The book should be entitled, "Everything that's Wrong with this Country." All you need to do is cultivate ignorance, outsource everything, and never think for yourself. If you have absolutely no ethics whatsoever and want to con the masses, then you too can Get Rich Quick. Here's how:
1. Pretend you're an expert on... anything. He specifically explains that it doesn't even matter what you might or might not actually know. You do this by repackaging the works of others and selling "your" ideas on-line -- to the gullible masses. Seriously, he begins by admitting he first made his fortune selling (allegedly) nutritional supplements that cost almost nothing to make and weren't based on science, but were then hyped to the point the uninformed public was paying through the nose to get it. This gave him ideas on how to further hype his message to an even larger audience, without bothering to sell anything tangible. Just tell them how they, too, can get rich quick by pretending to actually know something. He then gives advice about "paraphrasing and combining points from several books," borrowing from the public domain, and/or compensating some other "expert." This way, you don't need to be bothered to actually learn anything, which brings me to step #2.
2. Stay uneducated. This is in the chapter entitled "The Low Information Diet." He admits he doesn't bother staying abreast on the news or any other kinds of current events -- even to the point that, during election seasons, he simply asks his more educated friends about whom will win their votes and then votes for those candidates. Not kidding. He justifies this by saying how the time it takes to, you know, LEARN THINGS, is time that could be spent running a business on autopilot or having fun. Apparently, not knowing a damn thing is a virtue he calls "Cultivating Selective Ignorance." I prefer to call it, "The Suicide of Democracy." If having an educated and well-informed populace is fundamental to having a flourishing democracy, this is how we'll end up with a plutocracy where the stupidest few prey on the desperate and stupid masses, while outsourcing all the jobs they might create.
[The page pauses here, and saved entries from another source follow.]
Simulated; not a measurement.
{"formula": "WMoSe4", "space_group": "P-6m2", "property": "core-level binding energy in X-ray photoemission", "of": {"line": "Mo 3d5/2"}, "method": {"name": "HSE06 without the valence electrons' spin–orbit coupling, with a core electron taken out of one atom in a supercell of 48 atoms, and the valence electrons relaxed (ΔSCF)", "program": "dft", "known_error": "In our tests without moments, this calculation in HSE06 put 15 measured lines of elements past Ti too low by 0.4 to 2.8 eV, so only differences between one element's crystals should be set against measurements."}, "notes": ["The hole leaves the supercell charged. The DFT code adds 0.12 eV for its periodic images, with the electrons' permittivity of 6.6 to 15.2 that it gives in r²SCAN.", "Counted from the valence band's top, an energy tells as much of that top as of the atom's charge, and a spectrum that is counted from the Fermi level would lie higher.", "The energies are the calculation's own, with no measured line to set their scale. In the supercell, the DFT code's search for a lower state of the electrons was off. Satellites, vibrations and surfaces are left out."], "caution": "The crystal's structure or ground state is in some doubt; see the notes after the results.", "values": {"binding_energy_from_the_valence_band_top_eV": 227.2, "counted_from": "the valence band's top"}, "structure": {"cell": {"a": 3.305, "c": 13.125}, "sites": [["W", "1a", 0, 0, 0], ["Mo", "1d", "1/3", "2/3", 0.5], ["Se", "2h", "1/3", "2/3", 0.1267], ["Se", "2i", "2/3", "1/3", 0.3737]], "relaxed_in": "r²SCAN+rVV10", "starting_structure": "a calculated one from the Open Quantum Materials Database"}, "ground_state": {"method": "r²SCAN+rVV10", "program": "dft", "energy_above_hull_meV_per_atom": 3, "magnetic_order": "none"}, "notes_on_the_results": {"notes": ["The same calculation in plain r²SCAN gives 228.87 eV. Part of that difference is the core's own, and alike in all of the element's crystals.", "The remaining notes are on the crystal's structure and ground state.", "The crystal's relaxation began in space group Amm2 with 6 atoms in the primitive cell, and ended within 0.03 Å of the higher symmetry of space group P-6m2.", "At its size, the gap in r²SCAN+rVV10 is typically 20 to 40% too narrow, by our tests, and can be under half the real one."]}, "run_times": {"this_property": ["HSE06 single point (6 atoms, 64 k-points): 18 s on 16 vCPUs (AMD EPYC).", "r²SCAN DFPT permittivity and Born charges with their ground state (6 atoms, 256 k-points, further k-points of its own for the field's response): 36 s on 16 vCPUs (AMD EPYC).", "pydefect, image-charge correction: 2 s on 4 vCPUs (Intel Xeon).", "HSE06 ΔSCF core-level binding energy from a ground state and a spin-polarised core-hole run (48 atoms, 8 k-points): 41 min on 32 vCPUs (AMD EPYC).", "r²SCAN+rVV10 single point (6 atoms, 64 k-points): 13 s on 4 vCPUs (AMD EPYC).", "r²SCAN single point (6 atoms, 64 k-points): 9 s on 4 vCPUs (AMD EPYC).", "r²SCAN ΔSCF core-level binding energy from a ground state and a spin-polarised core-hole run (48 atoms, 8 k-points): 2.8 min on 16 vCPUs (AMD EPYC).", "Together these used 23 vCPU-hours."]}}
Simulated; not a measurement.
{"formula": "Ba8Bi5As", "space_group": "I-4", "property": "Bader charges", "method": {"name": "r²SCAN+rVV10, with Bader's analysis of the density", "program": "our DFT code", "known_error": "In our tests on over 100 crystals, our DFT code's and VASP's mean charges of an element differed by 0.01 e in the median, and by about 0.3 e at most, in perchlorates, where our DFT code's match a calculation with all the electrons."}, "notes": ["A Bader charge is not an oxidation state: in a salt it's usually smaller, and in an alloy it also counts how the atoms share the space.", "Our own script averages the atoms' charges, and gives any maximum of the density on a bond between two like atoms of a non-metal or metalloid to those atoms.", "Electrons between the atoms, as in an electride, count as an atom's unless the density has a maximum there.", "The values leave out spin–orbit coupling."], "caution": "The crystal's structure or ground state is in some doubt; see the notes after the results.", "structure": {"cell": {"a": 10.466, "c": 10.507}, "sites": [["Ba", "8g", 0.0709, 0.1895, 0.3005], ["Ba", "8g", 0.0723, 0.3277, 0.9556], ["Bi", "2a", 0, 0, 0], ["Bi", "8g", 0.1224, 0.2501, 0.6285], ["As", "2c", 0, 0.5, 0.25]], "relaxed_in": "r²SCAN+rVV10", "starting_structure": "a calculated one from the Alexandria database"}, "values": {"mean_charges_e": {"Ba": 1.24, "Bi": -1.61, "As": -1.83}, "mean_basin_volumes_Å3": {"Ba": 30.9, "Bi": 56.2, "As": 47.2}}, "ground_state": {"method": "r²SCAN+rVV10", "program": "our DFT code", "energy_above_hull_meV_per_atom": 35, "magnetic_order": "none"}, "notes_on_the_results": {"notes": ["The remaining notes are on the crystal's structure and ground state.", "The ground state's Fermi level lies about 0.5 eV below a gap of about 1.1 eV, with 2 holes between them for every 14 atoms.", "Spin–orbit coupling takes the ground state's density of states at the Fermi level from 1.00 to 0.53 per eV per atom. So large a change may come from a sharp peak, and is then unreliable."]}, "run_times": {"this_property": ["Our DFT code, r²SCAN+rVV10 single point with Bader charges (14 atoms, 192 k-points): 34 s on 16 vCPUs (AMD EPYC)."]}}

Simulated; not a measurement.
{"formula": "CsLi2Br2Cl", "space_group": "Cmcm", "property": "refractive index and optical absorption", "method": {"name": "r²SCAN+rVV10 by independent particles, moved to HSE06's gap, without excitons, local fields, phonons or spin–orbit coupling", "program": "dft", "known_error": "In our tests on 54 crystals with direct gaps over 1.2 eV, it missed the refractive index measured below the gap by 3% on average, while Abbe numbers were about a quarter too high, and absorption near the edge was often only half the measured."}, "notes": ["The onsets rest on HSE06's gap, which is too narrow in such halides, and leave out excitons, which lower a real edge and so take back part of that error. In our tests on five, that gap lay from 1.5 eV under the measured edge of absorption to 0.3 above it.", "The remaining notes are on the crystal's structure and ground state.", "The gap of a halide in r²SCAN+rVV10 is typically 25 to 35% too narrow, by our tests."], "caution": "Some of these results are doubtful; see the notes after them.", "structure": {"cell": {"a": 9.946, "b": 11.532, "c": 5.955}, "sites": [["Cs", "4c", 0, 0.1721, 0.25], ["Li", "8e", 0.3482, 0, 0], ["Br", "8g", 0.2118, 0.8797, 0.25], ["Cl", "4c", 0, 0.5944, 0.25]], "relaxed_in": "r²SCAN+rVV10", "starting_structure": "a calculated one from the Alexandria database"}, "values": {"refractive_index_at_long_wavelengths": 1.67, "electronic_permittivity": 2.77, "refractive_index_at_589_nm": 1.69, "refractive_index_at_589_nm_by_polarisation": {"along a": 1.69, "along b": 1.68, "along c": 1.69}, "birefringence_at_long_wavelengths": 0.014, "birefringence_at_589_nm": 0.015, "abbe_number": 42, "onset_of_direct_absorption_at_1_per_μm_eV": 6.17, "onset_above_band_gap_eV": 0.12, "onset_of_direct_absorption_at_10_per_μm_eV": 6.87, "direct_absorption_at_589_nm_per_μm": 0, "efficiency_of_an_ideal_solar_cell_0.5_μm_thick_by_direct_absorption_percent": 0.0}, "ground_state": {"method": "r²SCAN+rVV10", "program": "dft", "energy_above_hull_meV_per_atom": 21, "magnetic_order": "none"}, "notes_on_the_results": {"notes": ["Every transition is moved up by 0.60 eV, which makes the least direct gap 6.09 eV, as in HSE06. The band gap in HSE06 is 6.05 eV, and without phonons nothing is absorbed between the two.", "The transition across r²SCAN+rVV10's least direct gap, at Γ, is allowed: its Kane energy 2|p|²/m is 2.62 eV, as a mean over polarisations (0.00 along a, 7.8 along b and 0.00 along c). Another strong transition lies only 0.13 eV higher, and isn't counted.", "Some polarisation reaches 1 per μm at 6.10 eV, and at 6.25 eV all of them do, a spread of 0.15 eV. By axis, it is first reached at 6.22 eV along a, 6.10 eV along b and 6.25 eV along c.", "Up to 13 eV, the mean ε₂, smoothed by 0.1 eV, has peaks of 4.2 at 8.0 eV and 3.8 at 11.0 eV.", "Spin–orbit coupling, which is left out, narrows the band gap by 0.08 eV, and may move the onsets by as much."]}, "run_times": {"this_property": ["HSE06 single point (12 atoms, 16 k-points): 8 s on 16 vCPUs (Intel Xeon).", "r²SCAN+rVV10 single point with independent-particle optics (12 atoms, 54 k-points, 97 bands, k·p interpolation between the k-points): 35 s on 4 vCPUs (Intel Xeon).", "r²SCAN+rVV10 single point with independent-particle optics (12 atoms, 54 k-points, 1 k-point for the optics, 34 empty bands): 22 s on 4 vCPUs (Intel Xeon).", "Together these used 5.9 vCPU-minutes."]}}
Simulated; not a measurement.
{"formula": "CsNbO(P2O7)", "space_group": "P2_1/c", "property": "band gap", "method": {"name": "HSE06, without phonons or spin–orbit coupling, but for the values that name the coupling", "program": "dft"}, "notes": ["Coordinates of k are in the reciprocal axes of the conventional cell.", "The remaining notes are on the crystal's structure and ground state.", "A real form can lie above another if it is made at high pressure or temperature. DFT can also misrank two forms, as r²SCAN puts rutile above anatase, and hcp Co above bcc."], "caution": "The crystal's structure or ground state is in some doubt; see the notes after the results.", "structure": {"cell": {"a": 4.932, "b": 8.885, "c": 18.805, "beta": 99.81}, "sites": [["Cs", "4e", 0.1589, 0.2123, 0.4405], ["Nb", "4e", 0.3369, 0.0552, 0.1672], ["P", "4e", 0.1271, 0.1214, 0.7428], ["P", "4e", 0.1947, 0.7152, 0.8926], ["O", "4e", 0.0122, 0.1562, 0.1039], ["O", "4e", 0.0337, 0.5915, 0.8373], ["O", "4e", 0.0705, 0.5855, 0.7052], ["O", "4e", 0.2181, 0.2174, 0.2492], ["O", "4e", 0.2825, 0.6369, 0.962], ["O", "4e", 0.3621, 0.0069, 0.7514], ["O", "4e", 0.409, 0.5673, 0.602], ["O", "4e", 0.4278, 0.7279, 0.3549]], "relaxed_in": "r²SCAN", "starting_structure": "a calculated one from the Materials Project"}, "values": {"band_gap_eV": 5.19, "gap_type": "direct", "valence_top_at": "Γ", "conduction_bottom_at": "Γ", "least_direct_gap_eV": 5.19, "band_gap_with_spin_orbit_eV": 5.19}, "ground_state": {"method": "r²SCAN", "program": "dft", "energy_above_hull_meV_per_atom": 15, "band_gap_eV": 3.98, "magnetic_order": "none"}, "notes_on_the_results": {"notes": ["The valence bands are as high at a point near k = (0, 0.25, 0), to within 0.01 eV.", "Spin–orbit coupling doesn't change the gap in r²SCAN on this structure, and so is taken not to change HSE06's.", "The remaining notes are on the crystal's structure and ground state.", "The crystal lies 15 meV per atom above another structure of this formula, a measured one (COD 1521644) in space group C2/m."], "on_the_method": {"known_error": "In our tests on 35 oxides of early transition metals to which it gave over 4 eV, HSE06's gap was always wider than the measured one, mostly an edge of absorption, by 1.0 eV on average."}}, "run_times": {"this_property": ["HSE06 single point with band energies (48 atoms, 8 k-points, bands at 5 k-points): 65 s on 32 vCPUs (Intel Xeon).", "r²SCAN+SOC single point with band energies (48 atoms, 12 k-points, with a search for the band edges over many further k-points): 1.7 min on 16 vCPUs (Intel Xeon).", "Together these used 62 vCPU-minutes.", "Of these, the runs added for a study of the band edges with spin–orbit coupling (methods run: r²SCAN+SOC) used 27 vCPU-minutes.", "A calculation may also rest on runs that weren't added for it."]}}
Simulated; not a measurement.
{"formula": "Lu6IrO12", "space_group": "R-3", "property": "magnetic ground state among collinear orders", "method": {"name": "r²SCAN", "program": "dft", "known_error": "On insulators without a U in our tests, it told rightly whether a magnet has a net moment or is an antiferromagnet in 124 of 135, missed measured ordered moments by 0.4 μB on average, and gave an order to 9 of 22 that really have none."}, "notes": ["The moments are spins alone, and a site's is that within a sphere whose radius is about 0.4 of its atom's shortest bond. That holds only a third to three quarters of a 4d or 5d ion's spin.", "A label such as O2 counts that element's sites, in the structure's order.", "The values with spin–orbit coupling rest on a further run, with no atom moved and the spins started along c. All the others leave it out.", "With spin–orbit coupling a gap in r²SCAN is usually too narrow, so it needn't be nearer the real one than the gap without.", "The magnetic orders were compared without spin–orbit coupling, which is strong on Ir, and can change which is lowest."], "caution": "Some of these results are doubtful; see the notes after them.", "structure": {"cell": {"a": 9.591, "c": 9.106}, "sites": [["Lu", "18f", 0.0408, 0.2541, 0.6432], ["Ir", "3a", 0, 0, 0], ["O", "18f", 0.0311, 0.2216, 0.3989], ["O", "18f", 0.0381, 0.1879, 0.8872]], "relaxed_in": "r²SCAN", "starting_structure": "a guess, made by putting other elements into another crystal's structure, and relaxing or resizing it with learned potentials"}, "values": {"magnetic_order": "antiferromagnetic", "kind_of_order_is_decided_in_this_method": true, "net_moment_μB_per_formula_unit": 0.0, "site_moments_μB": {"Ir": [1.2, -1.2], "O2": [0.16, -0.16]}, "with_spin_orbit": {"sizes_of_spin_moments_μB": {"Ir": 1.12, "O": {"from": 0.0, "to": 0.15}}}, "without_it_on_the_same_k_points": {"sizes_of_spin_moments_μB": {"Ir": 1.2, "O": {"from": 0.0, "to": 0.16}}}, "list_of_orders": [{"order": "the ground state's order (spins opposed in 1/3 of the Ir–Ir pairs at 6.31 Å)", "energy_meV_per_magnetic_atom": -4.5}, {"order": "spins opposed in 2/3 of the Ir–Ir pairs at 6.31 Å", "energy_meV_per_magnetic_atom": -3.1}, {"order": "spins opposed in all of the Ir–Ir pairs at 6.31 Å", "energy_meV_per_magnetic_atom": -2.3}, {"order": "parallel spins", "energy_meV_per_magnetic_atom": 0}]}, "ground_state": {"method": "r²SCAN", "program": "dft", "energy_above_hull_meV_per_atom": 0}, "notes_on_the_results": {"notes": ["By their coarse meshes of k-points, the list's energies can be several meV off.", "Spins are opposed in 1/3 of the Ir–Ir pairs at 6.31 Å and in 2/3 at 8.22 Å. The spins form alternating (101) layers, 6.1 Å apart.", "This is the lowest state found from five collinear starts. The list's distances and energies, per Ir, are from rougher runs with fewer k-points, on the structure relaxed from parallel spins. With the full k-points, and relaxed only where that promised a gain, this state lies 4.5 meV per Ir below parallel spins. Relaxing this order promised next to no gain, so its structure is the one to which the parallel start relaxed. The list leaves out the state without moments, which lies at +797.", "The ground state's band edges weren't searched for again with spin–orbit coupling, so its gap with that may be too wide.", "Without a U, the gap in r²SCAN of a compound with moments on an open d shell can be several times too narrow."]}}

This brings me to point #3.
3. Outsource everything -- including your brain -- to a 3rd World Country: He hires virtual assistants in various 3rd World Countries, especially India, who are then given fabulous access to all of his personal information to the point they can pretend to be him and make all of his personal and business decisions. They send all of his correspondence, including e-mails and anything of an official nature (which causes me to assume they wrote this book for him. They certainly wrote many of the excellent reviews on Amazon). Personal business which can be done remotely are always done by them. As he states he can't be bothered to think for himself, it shouldn't be surprising he isn't interested in working for himself, either. Hey, what could possibly go wrong by hiring complete strangers and giving them all information about you in order to think for you, do your work and run your errands? Finally, point #4:
4. Avoid those who want knowledge: If you can't be bothered knowing anything, why should they? Whether it's your boss or your client, do everything in your power to avoid those people because of how they drain your time. The boss wants you to attend a meeting? Just tell him you're too busy and further kill morale by then asking those other suckers - aka, co-workers - for a quick breakdown of what happened. Clients? Don't get back to them right away, if ever. If they demand to actually know something, have those remote virtual assistants send them just enough to get them to shut up.
There are a couple, minuscule, points the author makes that are reasonably valid, such as: It's good to streamline your many processes and it's good to have solid goals. Also, I could say that the book begins by being very motivational. If I were critiquing this on just the first few pages it would likely have 4 stars. As it's written, the unethical, stupid and lazy b.s. kills any chance of this even getting 2 stars.
I wish I hadn't bought this on Kindle.
I wish I had read the bad reviews, first.